Originally Posted by
Saurabh Mehta
.But it is evident that the final value in 'i'(if i=1) would be 3..Can someone please clear my doubt..
It may be evident to you, but the standard (by allowing the behaviour to be undefined) does not mandate anything about how a compiler will interpret that code.
Let's look at the case
(where j is not an alias for i), and j initially has a value of 1.
One interpretation of this is that
1) Value of 1 is stored in register A.
2) Value of j is fetched into register B.
3) Register B is incremented.
4) Value in Register B is added to value in Register A.
5) Value in register A is copied to variable i.
6) Value in Register B is copied to variable j.
This is not the only way it might be done, but this sequence of events is guaranteed to give the required results. The end result is that j has been incremented, and i has a value equal to the original j plus 2.
Now, let's say the compiler does the same thing, except that j is an alias for i. (All I've done in the sequence below is take the sequence above, and substitute i where it referred to j).
1) Value of 1 is stored in register A.
2) Value of i is fetched into register B.
3) Register B is incremented.
4) Value in Register B is added to value in Register A.
5) Value in register A is copied to variable i.
6) Value in Register B is copied to variable i.
(Notice that Step 6 cancels out the effect of Step 5). The end result, if i initially has the value of 1, is that i will have the value of 2.

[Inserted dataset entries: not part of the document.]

Estimates for ideal, clean interfaces

Fm-3m ZrO2(111) on R-3m Bi2Se3(0001)
functional: ML-estimated r²SCAN+rVV10
work of separation per unit area: 0.26 J/m²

Estimates for ideal, clean interfaces

1. Ag(111) (Fm3̄m) on a SrAg₅(101̄0) (P6/mmm) substrate: ML-predicted r2SCAN+rVV10 work of separation 1.83 J/m²
2. Pm-3m RuAl(100) on Pm-3m ZrRh3(111): ML-predicted r2SCAN+rVV10 work of separation 4.7 J/m²
3. YGe(111) (Cmcm) on a PrMg(111) (Pm3̄m) substrate: ML-predicted r2SCAN+rVV10 work of separation 1.74 J/m²
4. ZnS(111)A (F4̄3m) on a SbI₃(0001) (R3̄) substrate: ML-predicted r2SCAN+rVV10 work of separation 0.29 J/m²
5. Fe₂B(001) (I4/mcm) on a ZrSi(010) (Cmcm) substrate: ML-predicted r2SCAN+rVV10 work of separation 4.48 J/m²
6. P6/mmm TiB2(0001) on Pm-3m ThRh3(111): ML-predicted r2SCAN+rVV10 work of separation 5.5 J/m²
7. Pm-3m TbMg(110) on Cmcm NiB(111): ML-predicted r2SCAN+rVV10 work of separation 3.03 J/m²
8. LaCd(111) (Pm3̄m) on a ZrIr₃(100) (Pm3̄m) substrate: ML-predicted r2SCAN+rVV10 work of separation 3.9 J/m²
9. Zr(0001) (P6₃/mmc) on a CoSi(111) (P2₁3) substrate: ML-predicted r2SCAN+rVV10 work of separation 4.66 J/m²
10. YGe₃(010) (Cmcm) on a TiSb₂(101) (I4/mcm) substrate: ML-predicted r2SCAN+rVV10 work of separation 1.91 J/m²
11. Pt(111) on top of N-terminated MoN(112̄0): ML-predicted r2SCAN+rVV10 (remark: this method has passed no lab check, and failed one on pairs that react) work of separation 1.94 J/m²
12. P4/nmm LiOH(001) on P212121 ZnO2H2(001): ML-predicted r2SCAN+rVV10 work of separation 0.73 J/m²
13. HoRh(110) (Pm3̄m) on a V₅Si₃(101) (I4/mcm) substrate: ML-predicted r2SCAN+rVV10 work of separation 3.43 J/m²
14. MgMoN₂(101̄2) (P6₃/mmc) on a Pb₂ZrTiO₆(110) (I4mm) [perovskite (100)] substrate: ML-predicted r2SCAN+rVV10 work of separation 1.89 J/m²
15. V(110) on top of YB-terminated YB₂(112̄1): ML-predicted r2SCAN+rVV10 (remark: this method has passed no lab check, and failed one on pairs that react) work of separation 4.31 J/m²
16. I-42m Cu2CdSiTe4(103) on Pn-3m Cu2O(110): ML-predicted r2SCAN+rVV10 work of separation 1.03 J/m²
17. Ti(0001) on Mo5Si3(101) (W5Si3 structure): ML-predicted r2SCAN+rVV10 (remark: this method has passed no lab check, and failed one on pairs that react) work of separation 4.87 J/m²
18. Co₂MnGa(100) (Fm3̄m) on a Ni₂In₃(011̄1) (P3̄m1) substrate: ML-predicted r2SCAN+rVV10 work of separation 3.02 J/m²
19. ZrTe(112̄0) (P6̄m2) on a Ti₅Si₃(0001) (P6₃/mcm) substrate: ML-predicted r2SCAN+rVV10 work of separation 2.8 J/m²
20. Mg(0001) (P6₃/mmc) on a Hf₂Si(101) (I4/mcm) substrate: ML-predicted r2SCAN+rVV10 work of separation 2 J/m²
21. Rh(111) (Fm3̄m) on a ZrTe₅(010) (Cmcm) substrate: ML-predicted r2SCAN+rVV10 work of separation 1.39 J/m²
22. P4/mmm NbRu(101) on C2/m TaAs2(10-1): ML-predicted r2SCAN+rVV10 work of separation 2.61 J/m²
23. HfSe₃(001) (P2₁/m) on a NaCl(100) (Fm3̄m) substrate: ML-predicted r2SCAN+rVV10 work of separation 0.22 J/m²
24. Pt(111) (Fm3̄m) on a Cu₂WS₄(001) (I4̄2m) substrate: ML-predicted r2SCAN+rVV10 (remark: this method failed a lab check: work of separation) work of separation 1.28 J/m²
25. I4/mcm Mo5Si3(100) on P-6m2 InSe(0001): ML-predicted r2SCAN+rVV10 (remark: this method failed a lab check: work of separation) work of separation 1.62 J/m²
26. Mo(100) (Im3̄m) on a NbPd₃(101) (I4/mmm) substrate: ML-predicted r2SCAN+rVV10 work of separation 5.26 J/m²
27. RbSmSe₂(101̄4) (R3̄m) on a CaPtF₆(011̄2) (R3̄) substrate: ML-predicted r2SCAN+rVV10 work of separation 0.79 J/m²
28. Mg(0001) (P6₃/mmc) on a TiGe₂(010) (Fddd) substrate: ML-predicted r2SCAN+rVV10 work of separation 1.45 J/m²
29. I4/mcm Mo2B(001) on R-3c LaAlO3(01-12): ML-predicted r2SCAN+rVV10 (remark: this method failed a lab check: work of separation) work of separation 2.06 J/m²
30. La(0001) (P6₃/mmc) on an AgAlS₂(110) (I4̄2d) substrate: ML-predicted r2SCAN+rVV10 (remark: this method failed a lab check: work of separation) work of separation 1.82 J/m²
31. MgCN₂(011̄2) (R3̄m) on a SeO₂(100) (P4₂/mbc) substrate: ML-predicted r2SCAN+rVV10 work of separation 0.52 J/m²
32. MoO₃(100) (Pnma) on a Tm₂O₂S(0001) (P3̄m1) substrate: ML-predicted r2SCAN+rVV10 work of separation 0.38 J/m²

Estimated by a model fitted to DFT

Cu (space group Fm-3m), Sb migration by the vacancy mechanism, fcc, on Cu's site, paired with a vacancy of Cu | ML-predicted r2SCAN | migration barrier: 0.81 eV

Now you could argue that the compiler should detect that i and j are aliased, and emit different code. That is not always possible. For example, if in one source file
Code:
void stuff(int *x, int *y)
{
*x = ++(*y) + 1;
}
and in another
Code:
#include <stdio.h>
void stuff(int *, int *);
int main()
{
int i = 1;
stuff(&i, &i);
printf("%d\n", i);
}
the compiler has no way of knowing that x and y point to the same int. Yes, you can detect it. But a compiler is not required to do such error checking for you.